◆ WORK TO BE COMPLETED:
Answer these questions from the passage on superintelligence below.
1. To what does the writer liken never building a superintelligence?
2. Which three risks does the writer say we need not worry about nearly as much anytime soon?
3. According to the writer, never deploying an AGI at all is close to being as bad as what?

◆ GIVEN PASSAGE:
[Start of section]

It’s explicitly the second:
I think never building a superintelligence would be near-catastrophically bad as an outcome, akin to never defeating death, poverty, scarcity, etc; aside from the question of alleviating present concerns though, it also handles most other x-risk for us. I don’t think we should worry about asteroids or extreme climate change or unknown unknowns nearly as much anytime soon, but given long enough timelines, they become a serious factor when considering whether or not to build this one thing that can solve everything else.
Moreover, longer timelines means more chances to actually solve alignment, not just keep creating safe-and-useless AI, so P(doom) should scale down with sufficiently long “eventually”-s. Overall though, I think you need a sufficiently high constant risk to justify cutting out a significant majority of our future flourishing.
I don’t think I agree with this, and if I had to guess it’s because I think the former is harder than you do, not that the latter is easier. But I also don’t think that’s the same thing I’m talking about—I’m thinking of this more on the abstracted level of “what terminal goal should we have / is acceptable”, where never deploying an AGI at all is close to being as bad as never solving alignment, not the practical mechanics in those situations. In other words, this is talking about which of those two outcomes is more preferable, regardless of the ease of getting there. But I see that a crux to this is thinking the former isn’t significantly easier than the other.

[End of section]

◆ DATASET SECTION:
[Start of section]

called whole. Its binding, and the barriers that count from it, are those of a molecule that has already opened or partly come apart. On SiO₂: The potential that proposed most of the paths lets an arene slip off its metal far more easily than DFT does, so these tops may be too high.", "r²SCAN+rVV10": -3.41, "rev-vdW-DF2": -3.06, "optB88-vdW": -2.51}, {"member": "amorphous Si₃N₄ with 4.3 NH₂ and 4.3 NH per nm²", "note": "On Mo(110): The bound molecule comes within 2.0 Å of its periodic image, so its energy includes that contact. The bound molecule has a bond far longer than in the gas (Mo–C, by 128%), so it's only loosely called whole. Its binding, and the barriers that count from it, are those of a molecule that has already opened or partly come apart. On Si₃N₄: The potential that proposed most of the paths lets an arene slip off its metal far more easily than DFT does, so these tops may be too high.", "r²SCAN+rVV10": -3.65, "rev-vdW-DF2": -3.29, "optB88-vdW": -2.79}, {"member": "amorphous Ta₂O₅ with 4.7 OH per nm²", "note": "On Mo(110): The bound molecule comes within 2.0 Å of its periodic image, so its energy includes that contact. The bound molecule has a bond far longer than in the gas (Mo–C, by 128%), so it's only loosely called whole. Its binding, and the barriers that count from it, are those of a molecule that has already opened or partly come apart. On Ta₂O₅: The potential that proposed most of the paths lets an arene slip off its metal far more easily than DFT does, so these tops may be too high.", "r²SCAN+rVV10": -3.28, "rev-vdW-DF2": -3.01, "optB88-vdW": -2.41}, {"member": "hydroxylated monoclinic ZrO₂(-111), with 4.5 bridging OH per nm²", "note": "On Mo(110): The bound molecule comes within 2.0 Å of its periodic image, so its energy includes that contact. The bound molecule has a bond far longer than in the gas (Mo–C, by 128%), so it's only loosely called whole. Its binding, and the barriers that count from it, are those of a molecule that has already opened or partly come apart. On ZrO₂: The potential that proposed most of the paths lets an arene slip off its metal far more easily than DFT does, so these tops may be too high.", "r²SCAN+rVV10": -3.56, "rev-vdW-DF2": -3.26, "optB88-vdW": -2.77}, {"member": "methylated amorphous SiO₂ (a model of SiOCH), with 2.8 Si–CH₃ and 1.4 OH per nm²", "note": "On Mo(110): The bound molecule comes within 2.0 Å of its periodic image, so its energy includes that contact. The bound molecule has a bond far longer than in the gas (Mo–C, by 128%), so it's only loosely called whole. Its binding, and the barriers that count from it, are those of a molecule that has already opened or partly come apart. On SiOCH: The potential that proposed most of the paths lets an arene slip off its metal far more easily than DFT does, so these tops may be too high.", "r²SCAN+rVV10": -3.72, "rev-vdW-DF2": -3.33, "optB88-vdW": -2.83}, {"member": "β-Si₃N₄(0001) with 6.0 OH and 6.0 NH per nm²", "note": "On Mo(110): The bound molecule comes within 2.0 Å of its periodic image, so its energy includes that contact. The bound molecule has a bond far longer than in the gas (Mo–C, by 128%), so it's only loosely called whole. Its binding, and the barriers that count from it, are those of a molecule that has already opened or partly come apart. On hydroxylated Si₃N₄: The potential that proposed most of the paths lets an arene slip off its metal far more easily than DFT does, so these tops may be too high.", "r²SCAN+rVV10": -3.77, "rev-vdW-DF2": -3.4, "optB88-vdW": -2.91}], "agreement": {"margin": 0.05, "all methods": {"on_each_member's_sign": {"agree": 8, "disagree": 0}, "on_each_pair's_order": {"agree": 22, "disagree": 0, "too_close_to_tell": 6}}, "rev-vdW-DF2 against r²SCAN+rVV10": {"on_each_member's_sign": {"agree": 8, "disagree": 0}, "on_each_pair's_order": {"agree": 22, "disagree": 0, "too_close_to_tell": 6}, "mean_difference": 0.336, "mean_absolute_difference_as_percent_of_the_mean_size": 9.4, "mean_absolute_difference_in_changes_between_members_as_percent_of_their_mean_size": 21.8}, "optB88-vdW against r²SCAN+rVV10": {"on_each_member's_sign": {"agree": 8, "disagree": 0}, "on_each_pair's_order": {"agree": 23, "disagree": 0, "too_close_to_tell": 5}, "mean_difference": 0.857, "mean_absolute_difference_as_percent_of_the_mean_size": 24.0, "mean_absolute_difference_in_changes_between_members_as_percent_of_their_mean_size": 14.6}}}]}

[End of section]

◆ SOLUTION:
1. Never defeating death, poverty, scarcity and the like.
2. Asteroids, extreme climate change and unknown unknowns.
3. Never solving alignment.